🤖 AI Summary
This work addresses the high cost and low efficiency of traditional radio frequency (RF) map acquisition and the limited controllability of existing generative models under unsupervised settings. The authors propose SAIL, a novel framework that, for the first time, learns disentangled latent representations from unlabeled RF maps without any positional or orientation labels. By integrating InfoGAN with Wasserstein GAN and gradient penalty, SAIL decomposes the latent space such that discrete variables correspond to physically interpretable spatial regions while continuous variables encode transmitter orientation. This enables controllable, direction-specific synthesis during inference. Evaluated on ray-tracing data, the method achieves an SSIM of 0.8576 and a PSNR of 23.33 dB, demonstrating high generation quality, physical consistency, and controllability.
📝 Abstract
In wireless networks, radio-frequency (RF) maps are critical for tasks such as capacity planning, coverage estimation, and localization. Traditional approaches for obtaining RF maps, including site surveys and ray-tracing simulations, are labor-intensive or computationally expensive, especially at high frequencies and dense network deployments. Generative AI offers a promising alternative for RF map synthesis. However, supervised methods are often infeasible due to the lack of reliable labeled training data, while purely unsupervised methods typically lack explicit control over the synthesis process. To address these challenges, we propose SAIL (Spatial-Angular Interpretable Feature Learning), a generative adversarial network (GAN)-based framework that learns interpretable and controllable latent variables directly from unlabeled RF maps and enables targeted RF map synthesis at inference time through latent-variable manipulation.
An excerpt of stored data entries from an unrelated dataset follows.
Ag2Ga3 (P-3m1), Ga_Ag + Ag_Ga antisite pair, charge: 0 by ML-r2SCAN => energy to exchange two nearby atoms 0.32 eV
Nb2PO10 (P21212), P_O + O_P antisite pair, charge: 0 by ML-r2SCAN+rVV10 => energy to exchange two nearby atoms 7.54 eV
ScInS2 (C2/c), S_In + In_S antisite pair, charge: 0 by ML-r2SCAN => energy to exchange two nearby atoms 2.53 eV
Ra4SiSnSe4S4 (R-3c), Ra_Sn + Sn_Ra antisite pair, charge: 0 by ML-r2SCAN+rVV10 => energy to exchange two nearby atoms 3.25 eV
Li4AgF5 (C2/m), F_Li + Li_F antisite pair, charge: 0 by ML-r2SCAN => energy to exchange two nearby atoms 2.53 eV
Ru3OsGeSi3 (P21), Ru and Os on each other's sites, charge: 0 by ML-r2SCAN => energy to exchange two nearby atoms -0.11 eV
Ba2BiVO6 (C2/m), Bi/V site exchange, charge: 0 by ML-r2SCAN => energy to exchange two nearby atoms 1.65 eV
LaPtGa3 (Cc), Pt_Ga + Ga_Pt antisite pair, charge: 0 by ML-r2SCAN => energy to exchange two nearby atoms 0.82 eV
NpHgGa (P63mc), Hg_Ga + Ga_Hg antisite pair, charge: 0 by ML-r2SCAN => energy to exchange two nearby atoms 0.36 eV
Sr2ZnTeSe2S3 (Fdd2), Sr and S on each other's sites, charge: 0 by ML-r2SCAN+rVV10 => energy to exchange two nearby atoms 3.97 eV
Ti4Pt2N (Fd-3m), Pt_Ti + Ti_Pt antisite pair, charge: 0 by ML-r2SCAN => energy to exchange two nearby atoms 1.99 eV
Co3Ga2 (Pnma), Co_Ga + Ga_Co antisite pair, charge: 0 by ML-r2SCAN => energy to exchange two nearby atoms 0.49 eV
LiMnTiO4 (Imma), Li_Mn + Mn_Li antisite pair, charge: 0 by ML-r2SCAN+rVV10 => energy to exchange two nearby atoms 0.81 eV
Rh2Si (Fm-3m), Si and Rh on each other's sites, charge: 0 by ML-r2SCAN => energy to exchange two nearby atoms 3.06 eV
Y5Ga2B8 (P4/mbm), Ga_Y + Y_Ga antisite pair, charge: 0 by ML-r2SCAN => energy to exchange two nearby atoms 4.06 eV
Ti2Ga9V (P4/mmm), Ga/V site exchange, charge: 0 by ML-r2SCAN => energy to exchange two nearby atoms 1.32 eV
# Neural-network predictions for possibly hypothetical materials (not simulated directly)

ML-HSE06 predicts that a PdHf2O6(2 0 1) slab [P212121, No. 19] (from the bulk band edges) has an electron affinity χ of 4.82 eV.
ML-r²SCAN+rVV10 predicts that melt-quenched amorphous Al0.54Zr0.46O1.11N0.41 (remark: a learned potential made the glass) has an average number of nearest neighbors per cation of 5.18.
ML-r²SCAN+rVV10 gives TlSrF5 [C2/c, No. 15] an E-modulus of 84 GPa.
ML-r²SCAN+U predicts that V3H4F2 [P212121, No. 19] has a Curie-Weiss temperature θCW of -715 K.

Output of a DFT surrogate for real and hypothetical materials (not simulated directly)

According to ML-DFT-r2SCAN, the (103) surface of Mg3Cr6Cu10Sn3Te8S14 (P-1) has a surface energy σ of 0.44 J/m².
According to ML-HSE06, on the structure from r2SCAN, triclinic C6H12N10O3 (P-1) has an ε∞ (HSE06) of 2.70.
At the ML-DFT-HSE06 level, the (01-11) facet of trigonal GaAl2H9 (P-3m1) (from the bulk band edges) shows an IP of 7.87 eV.
At the ML-DFT-r2SCAN level, Bi dissolved in Ti at 750 K shows a free energy of solute segregation to grain boundaries of -0.38 eV.
According to ML-r2SCAN+rVV10, monoclinic Sc2O2Te (P2_1/m) has a bulk modulus of 93 GPa.
According to ML-r2SCAN+rVV10 with HSE06 band edges, monolayer h-BN on Ag(110) (remark: this method failed a lab check) has a Schottky barrier Φn of 2.31 eV.
At the ML-DFT-r2SCAN level, trigonal Mg3MnSnC (P-3m1) shows a predicted VBM–CBM gap of 0.00 eV.
According to ML-HSE06 with spin–orbit coupling, the junction between InGaSb (In fraction 0.1875) and In0.8125Al0.1875As0.6875Sb0.3125, strained to GaSb (110) (remark: this method failed a lab check) has a band offset VBM(first layer) − VBM(second layer) of 0.48 eV.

At the ML-r2SCAN level, diamond(110) with a MnSi overlayer shows an interfacial energy γ of 4.5 J m-2.

At the ML-r2SCAN with HSE06 band edges level, a F dopant on an O site in lutetia (Pccn) (optimal growth conditions for forming the defect) (remark: further charges may be stable) shows a formation energy with the Fermi level at midgap of -1.4 eV.

At the ML-r2SCAN+D3 level, chromium difluoride (P4₂/mnm) shows a G of 22 GPa.

According to ML-r2SCAN+rVV10 with HSE06 band edges, Rh(111) bonded to SrHfO₃(001) has an n-type SBH of 2.5 eV.

According to ML-r2SCAN+rVV10, BaCaGaTe₃(311) (Aem2) (from the bulk band edges) has an E_vac − E_VBM of 4.5 eV.

According to ML-r2SCAN, La₂Y₁₀B₁₃C(213̄1) (R3̄) has a surface energy σ of 1.2 J m-2.

According to ML-r2SCAN, Ra₂BaIrO₆ (Fm3̄m) has an estimated bandgap energy of 0.7 eV.

At the ML-r2SCAN+rVV10 level, HfThSi₂PdSe₈ (C2/c) (calculated at 300 K) shows a lattice thermal conductivity without isotope scattering of 1.0 W/m·K.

ML-RPBE predicts that the (311) surface of Cu4HgIn [F-43m] has an adsorption energy of OH by RPBE of 0.14 eV.
ML-RPBE gives the (11-21) facet of PrNTl [P-62m, no. 189] an adsorption energy of N by RPBE of 0.43 eV.
ML-RPBE predicts that the (0001) facet of Sc4Cu2AuZn intermetallic [R-3m, no. 166] has an adsorption energy of N by RPBE of -1.77 eV.
ML-RPBE predicts that the (10-10) facet of YCo3Cu2 intermetallic [P6/mmm, no. 191] has an adsorption energy of N by RPBE of -1.23 eV.
ML-BEEF-vdW, on RPBE's structures gives the (151) surface of BiPtRh2O6 [Cmmm] an adsorption energy of H by BEEF-vdW of -0.88 eV.
an ML model of the study of adsorption in HSE06+D4 (starting from r2SCAN+rVV10's structures) gives the (115) surface of La2MgIn [P4/mmm] an adsorption energy of S by HSE06+D4 of -3.47 eV.
ML-BEEF-vdW, on RPBE's structures gives the (101) facet of Sc4Sn2Co intermetallic [I4/mmm, no. 139] an adsorption energy of O by BEEF-vdW of -2.98 eV.
ML-RPBE gives the (111) facet of La2AuSb (lanthanum gold antimonide) [Cmcm, no. 63] an adsorption energy of H by RPBE of -0.45 eV.
ML-RPBE gives the (001) facet of MnSn4 intermetallic [Fmmm, no. 69] an adsorption energy of C by RPBE of 3.59 eV.
ML-BEEF-vdW, on RPBE's structures gives the (02-21) surface of Ba2Rh3Sn [R-3m] an adsorption energy of S by BEEF-vdW of -2.67 eV.
ML-DFT (r2SCAN) predicts that the (10-12) facet of In2AgPd3Au3 intermetallic [P-3m1, no. 164] has an adsorption energy of H by r2SCAN of -0.19 eV.
ML-RPBE gives the (001) facet of AlGe4Sn3Se4 [P-42m, no. 111] an adsorption energy of O by RPBE of 0.81 eV.
an ML model of the study of adsorption in HSE06+D4 (starting from r2SCAN's structures) predicts that the (010) facet of YPd5Al7 intermetallic [Imm2, no. 44] has an adsorption energy of H by HSE06+D4 of -0.64 eV.
an ML model of the study of adsorption in HSE06+D4 (starting from r2SCAN's structures) predicts that the (10-11) facet of ScAl2Si2 (scandium aluminum silicide) [P-3m1, no. 164] has an adsorption energy of N by HSE06+D4 of -0.87 eV.
ML-RPBE predicts that the (20-1) surface of BaZn8Cu6Pt [C2/m] has an adsorption energy of CO by RPBE of -0.74 eV.
ML-RPBE gives the (11-20) facet of PtSeS [P3m1, no. 156] an adsorption energy of CO by RPBE of -1.18 eV.
ML-RPBE predicts that the (301) facet of Ba2V8O11 (barium vanadium oxide) [I4/mmm, no. 139] has an adsorption energy of OH by RPBE of -1.63 eV.
ML-DFT (r2SCAN) predicts that the (10-10) surface of Mg6PtIn2 [P-62m] has an adsorption energy of O by r2SCAN of -1.89 eV.
ML-DFT (r2SCAN) gives the (311) facet of VCrFeGa intermetallic [F-43m, no. 216] an adsorption energy of CO by r2SCAN of -2.46 eV.
ML-DFT (r2SCAN) predicts that the (010) facet of MgFe2SiC [Cmcm, no. 63] has an adsorption energy of CO by r2SCAN of -1.60 eV.
ML-BEEF-vdW, on RPBE's structures gives the (20-23) facet of TaMoIr6 intermetallic [P-6m2, no. 187] an adsorption energy of S by BEEF-vdW of -2.50 eV.
ML-BEEF-vdW, on RPBE's structures gives the (01-18) facet of ZrCu8Cd3 intermetallic [R3m, no. 160] an adsorption energy of O by BEEF-vdW of -1.42 eV.
an ML model of the study of adsorption in HSE06 (starting from r2SCAN's structures) gives the (110) facet of Y4Mn7Ge6 (yttrium manganese germanide) [Im-3m, no. 229] an adsorption energy of O by HSE06 of -2.54 eV.
ML-RPBE predicts that the (101) facet of YFeSn3 intermetallic [I4mm, no. 107] has an adsorption energy of H by RPBE of -0.23 eV.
Predictions of a model fitted to DFT for known or invented materials (not simulated directly)

interface of K$_{0.5}$Na$_{0.5}$NbO$_{3}$ with BaSnO$_{3}$, pseudomorphic on GdScO$_{3}$(001) by an ML model of a dielectric-dependent hybrid+SOC (remark: this method failed a lab check) -> conduction band offset E$_{c}$(BaSnO$_{3}$) − E$_{c}$(K$_{0.5}$Na$_{0.5}$NbO$_{3}$) 0.11 eV
interface of NaTa$_{0.25}$Sb$_{0.75}$O$_{3}$ with LaAlO$_{3}$, pseudomorphic on Na$_{0.5}$Ag$_{0.5}$Ta$_{0.5}$Nb$_{0.5}$O$_{3}$(001) by an ML model of a dielectric-dependent hybrid+SOC (remark: this method failed a lab check) -> conduction band offset E$_{c}$(LaAlO$_{3}$) − E$_{c}$(NaTa$_{0.25}$Sb$_{0.75}$O$_{3}$) 1.72 eV
LaAl0.75Sc0.25O3/NaTa0.5Sb0.5O3 on SrTiO3(001) by an ML model of a dielectric-dependent hybrid+SOC (remark: this method failed a lab check) -> conduction band offset E$_{c}$(NaTa$_{0.5}$Sb$_{0.5}$O$_{3}$) − E$_{c}$(LaAl$_{0.75}$Sc$_{0.25}$O$_{3}$) -1.21 eV
interface of La$_{0.5}$Y$_{0.5}$Sc$_{0.75}$Lu$_{0.25}$O$_{3}$ with PbZrO$_{3}$, pseudomorphic on SrTiO$_{3}$(001) by an ML model of a dielectric-dependent hybrid+SOC (remark: this method failed a lab check) -> conduction band offset E$_{c}$(PbZrO$_{3}$) − E$_{c}$(La$_{0.5}$Y$_{0.5}$Sc$_{0.75}$Lu$_{0.25}$O$_{3}$) -2.60 eV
Al4P2Te3 in Imm2, neutral Te vacancy, Te-rich; ML-r²SCAN; formation enthalpy: 2.00 eV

Formula	Symmetry	Case	Theory	Remark	Result
NaBrCl6	P21212, No. 18	-	ML-HSE06	-	estimated energy gap 3.3 eV
Ba2BiSbO6	C2/m	Mn on Bi's site, in the growth that favours it most	ML-r²SCAN with HSE06 band edges	further charges may be stable	defect formation energy at mid-gap 0.2 eV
compound	space group	method	electronic permittivity
triclinic Hf₆Nb₄N₁₀O₁₅	P1̄	ML-r²SCAN+U	6.00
Estimates, from a fitted model

The ML-estimated lattice contribution to the thermal conductivity of SrZn₂Bi₂ is close to 2.0 W/(m K).
The ML-estimated lattice contribution to the thermal conductivity of Ho₂InCu₂ is close to 3.9 W/(m K).
The ML-estimated lattice contribution to the thermal conductivity of FeNiBi6 is close to 1.2 W/(m K).
The ML-estimated lattice contribution to the thermal conductivity of Gd₂PtRh₂F₇ is close to 3.3 W/(m K).
The ML-estimated lattice contribution to the thermal conductivity of YbAu₂.₀₆Al₈Si₂.₉₄ is close to 3.2 W/(m K).
The ML-estimated lattice contribution to the thermal conductivity of Ca₀.₉₈V₀.₅Fe₄Sb₁₁.₅₈ is close to 2.1 W/(m K).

# ML estimates for real and hypothetical materials (not first-principles results)

We ran ML-RPBE on the (111) surface of Si3Ge3PtO (C2/c) and found that its H adsorption energy (RPBE) is -0.54 eV.
When In0.6875Al0.3125As0.4375P0.5625/GaAs0.625P0.125Sb0.25 on InP(001) is calculated with ML-HSE06 + spin-orbit coupling (remark: this method failed a lab check), the valence-band edge of In0.6875Al0.3125As0.4375P0.5625 above that of GaAs0.625P0.125Sb0.25 is -0.66 eV.
When NaRbMgH4 (Cmcm) is calculated with ML-r²SCAN, the hole effective mass mh* is 1.31 mₑ.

SAIL builds on the information-maximizing GAN (InfoGAN) principle to learn a structured representation comprising: (i) a categorical latent variable that captures discrete floor-plan regions associated with Tx location and (ii) a continuous latent variable that captures angular variations corresponding to the Tx boresight angle, without requiring any location or orientation supervision during training. We further adopt a Wasserstein GAN objective with a gradient penalty to improve training stability and synthesis quality. Our results using ray-tracing-based RF maps indicate that SAIL learns physically meaningful spatial-angular factors and enables fast controlled RF map synthesis, achieving an average SSIM of 0.8576 and an average PSNR of 23.33 dB relative to ray-tracing simulations.